Blogging from the road, one picture at a time. First stop: St. Louis.
(Follow Alyson Footer on Twitter)
Typically, fans are given a first-hand view of only one aspect of baseball: the game on the field. You see players in uniform, signing autographs, doing sprints in the outfield, taking batting practice. Occasionally, you might catch a glimpse of them walking into the ballpark on a game day.
But getting through a season is much more involved than simply showing up to the clubhouse and putting on the uniform, especially on the road. The process begins and ends with bus rides and plane trips, with lengthy hotel stays in between.
The Astros left for a three-city trip on Monday, and in this blog you’ll find a play-by-play of sorts as we share the ins and outs of road tripping in the big leagues. A columnist friend once told me that fans are as interested in the process of covering a team as they are reading about balls and strikes and wins and losses. Hopefully, you’ll find this day-to-day pictorial diary entertaining and maybe a little informative. Check back early and often.

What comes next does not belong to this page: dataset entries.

Simulation summary

chalcopyrite ZnSiP₂, -2.4% biaxial strain in the (110) plane, other dimensions held by DFT-HSE06 -> calculated electronic band gap 1.74 eV [measured: unstrained ZnSiP2 (chalcopyrite, I-42d): band gap = 2.07 eV (pseudodirect)]
Fe3PtNi4 in C2/m, -1.5% biaxial strain in the (010) plane by TM -> density of states N(E) averaged over approximately EF ± 0.2 eV 0.636 states/eV per atom, spin polarization near EF -50.48 %, largest on-site spin moment 2.817 μB
lead gallium niobium oxide (Pb₄GaNbO₈) in Cmmm, at 2 GPa by DFT-HSE06 -> calculated Eg (direct) 2.681 eV
calcium niobium nitride (Ca₂NbN₃) in C2/c by DFT-PBEsol -> cell volume per atom 15.4 Å^3/atom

First-principles data

| crystal | symmetry | system | theory | remark | surface formation energy [J/m2] |
|---|---|---|---|---|---|
| tetragonal Ag3MnS4 | I-42m | (100) surface plane, d_slab = 14.0 Å | DFT-LDA | doubtful: it includes the strain energy of another functional's geometry | 0.56 |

Making sure everyone is on the same page. Literally.
This is one section of the itinerary that is handed out to each member of the traveling party prior to road trips. It details everything one would need to know in terms of bus times, flight times and game times as well as hotel information and Will Call locations. In St. Louis, the hotel is in walking distance to the ballpark, so no bus is needed. Instead, a time is given when players are required to report to the clubhouse.
The team usually travels on a game day, leaving 45 minutes after the last out is made. But this time, the Astros had an offday in between their final home game and the first game of the road trip, and that becomes the designated travel day.
Luggage had to be on the truck by 4:45 p.m., and the buses left for the airport at 5:15. Teams use two buses — one for players only, and the other for everyone else — manager, coaches, traveling secretary, broadcasters, strength and conditioning coach, media relations rep, TV production crew. (And me.)
Also, any players traveling with their families ride the non-player bus.
Although teams don’t go through airport security, they do have TSA reps who come to the ballpark and do a full screening. Occasionally, the screening will be done on the tarmac at the airports but for the most part they’re done at the stadium.
The buses then pull right up to the plane and the team files on.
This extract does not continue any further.